Somewhere in the records below is a line containing "B2NAs [P-4m2], +2%". Copy that line and everything after it through the end, unchanged.

Data shown:
|---|
Computed values

sodium indate [R-3m], +1% uniaxial deformation along [0001] | DFT (PBEsol) | average transverse strain -0.145 %
TaMo3 [Cmmm] | DFT (r2SCAN) | average volume per atom 16.2 Å³/atom
K2Se [Fm-3m], on the lattice of K2Te | DFT (PBEsol) | average nearest-neighbor distance 3.507 Å | average Se-site bond length (8 nearest neighbors) 3.507 Å
rock-salt tin selenide [Fm-3m] | DFT (LDA) | speed of sound (longitudinal, polycrystalline) 4.067 km s⁻¹ | transverse sound velocity v_t of the polycrystalline aggregate 2.318 km s⁻¹ | Debye temperature (elastic) 260.4 K; vs experimental value: SnSe (Pnma): transverse speed of sound 1250 m/s, or 1.25 km/s (ultrasonic pulse echo), Debye temperature 189 K (polycrystal, calorimetric, T^3 term of the low-temperature heat capacity); SnSe (α, Pnma): longitudinal speed of sound 2717 m/s
NbSiC2 [P-4m2] | optB88-vdW | electronic density of states near the Fermi level (within about 0.2 eV) 0.312 states/eV per atom
gamma-TiAl [P4/mmm], at 10 GPa | DFT (LDA) | average volume per atom 14.2 Å³/atom
tetragonal BaO2 [I4/mmm], +2.4% biaxial strain in the (001) plane | GW (G₀W₀@PBE) | calculated bandgap 3.77 eV
zinc silicon nitride [R-3m] | PET-OMAD-S (machine-learned potential) | lowest zone-centre optic mode frequency (negative when imaginary) 93.69 cm-1
Nb3Ir [Pm-3n] | DFT (PBEsol) | λ_ep 0.667 | electronic mean free path at room temperature 3.877 nm
CaF2 [Fm-3m], at 10 GPa | GLLB-SC | conduction-band effective mass 0.63 mₑ
hexagonal tantalum diboride, -1.2% uniaxial deformation along [11-20] | DFT (PBEsol) | electronic density of states near the Fermi level (within about 0.2 eV) 0.336 states/eV per atom | average Fermi velocity 8.792 10⁵ m/s | direction-averaged Drude plasma frequency 9.236 eV | direction-averaged resistivity scaling figure of merit (ρ_0λ) 5.778 10⁻¹⁶ Ω m² | energy difference ΔE with respect to the unstrained lattice 2.085 meV atom⁻¹ | uniaxial stress (tension positive) -6.399 GPa
Heusler TiRu2Al, same cell size and shape as WRu2Al | DFT (LDA) (remark: doubtful: the average over energy may be far from the value at the Fermi level itself, and can even change the other way) | electronic density of states near the Fermi level (within about 0.2 eV) 0.910 states/eV per atom
L10 PdAu | DFT (PBEsol) | calculated density 16.05 g/cm³ | average nearest-neighbor distance 2.805 Å | mean nearest-neighbour (NN) distance of palladium for a coordination number of 12 2.810 Å | mean nearest-neighbour (NN) distance of gold for a coordination number of 12 2.810 Å
zinc-blende Si0.5Ge0.5, under an applied pressure of 1.5 GPa | PBE0 | calculated bandgap 1.84 eV; vs experimental value: Si0.5Ge0.5 (alloy, amorphous): optical gap 1.43 eV (film, hydrogenated a-Si,Ge:H, about 50 at.% Ge, magnetron sputtered, Tauc plot)
zinc-blende ZnTe | vdW-DF-C09 | conduction-band effective mass 0.08 mₑ; vs experimental value: electron mass 0.12 m_e (cubic (Td), single crystal)
ordered Cd0.5Hg0.5S [P3m1] | DFT (PBEsol) | lowest zone-centre optic mode frequency (negative when imaginary) 30.48 cm-1
ordered Si0.5Sn0.5 [P63mc], under biaxial strain of +2.25% in the (0001) plane | DFT (PBEsol) | lowest zone-centre optic mode frequency (negative when imaginary) 45.39 cm-1
ordered Sc0.5In0.5N [P4/nmm] | MACE-MPA-0 (machine-learned potential) | elastic stiffness constant C44 116.0 GPa | Poisson's ratio (Voigt–Reuss–Hill average) 0.243 | speed of sound (longitudinal, polycrystalline) 6.892 km s⁻¹ | transverse sound velocity v_t of the polycrystalline aggregate 4.015 km s⁻¹ | Debye temperature (elastic) 574.7 K
AlB2-type TiB2 [P6/mmm], +2% biaxial strain in the (0001) plane | PET-OMat-S (machine-learned potential) | average volume per atom 8.8 Å³/atom; vs experimental value: unstrained TiB2 (P6/mmm): volume 8.59 Å³/atom (diffraction)
HfNiGe [F-43m] | DFT (PBE) | elastic stiffness constant C44 86.22 GPa | Poisson's ratio (Voigt–Reuss–Hill average) 0.261 | speed of sound (longitudinal, polycrystalline) 5.007 km s⁻¹ | transverse sound velocity v_t of the polycrystalline aggregate 2.849 km s⁻¹ | Debye temperature (elastic) 367.9 K
KSnAs [P63mc] | PBEsol+D3(BJ) | calculated bandgap 0.56 eV; vs experimental value: optical gap 0.65 eV (from a Tauc plot for an indirect gap, at an unstated temperature, by diffuse reflectance)
rock-salt MgS [Fm-3m] | GW (G₀W₀@PBE) | calculated minimum direct band gap 5.232 eV
B2NAs [P-4m2], +2% biaxial strain in the (100) plane, other dimensions held | GFN1-xTB (tight binding) | energy difference ΔE with respect to the unstrained lattice 12.83 meV atom⁻¹ | average of the two in-plane principal stresses (tension taken as positive) 10.20 GPa
VNb2CN2 [P-6m2] | DFT (PBEsol) | ρ(300 K) 16.4 μΩ-cm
|---|
Result below:
B2NAs [P-4m2], +2% biaxial strain in the (100) plane, other dimensions held | GFN1-xTB (tight binding) | energy difference ΔE with respect to the unstrained lattice 12.83 meV atom⁻¹ | average of the two in-plane principal stresses (tension taken as positive) 10.20 GPa
VNb2CN2 [P-6m2] | DFT (PBEsol) | ρ(300 K) 16.4 μΩ-cm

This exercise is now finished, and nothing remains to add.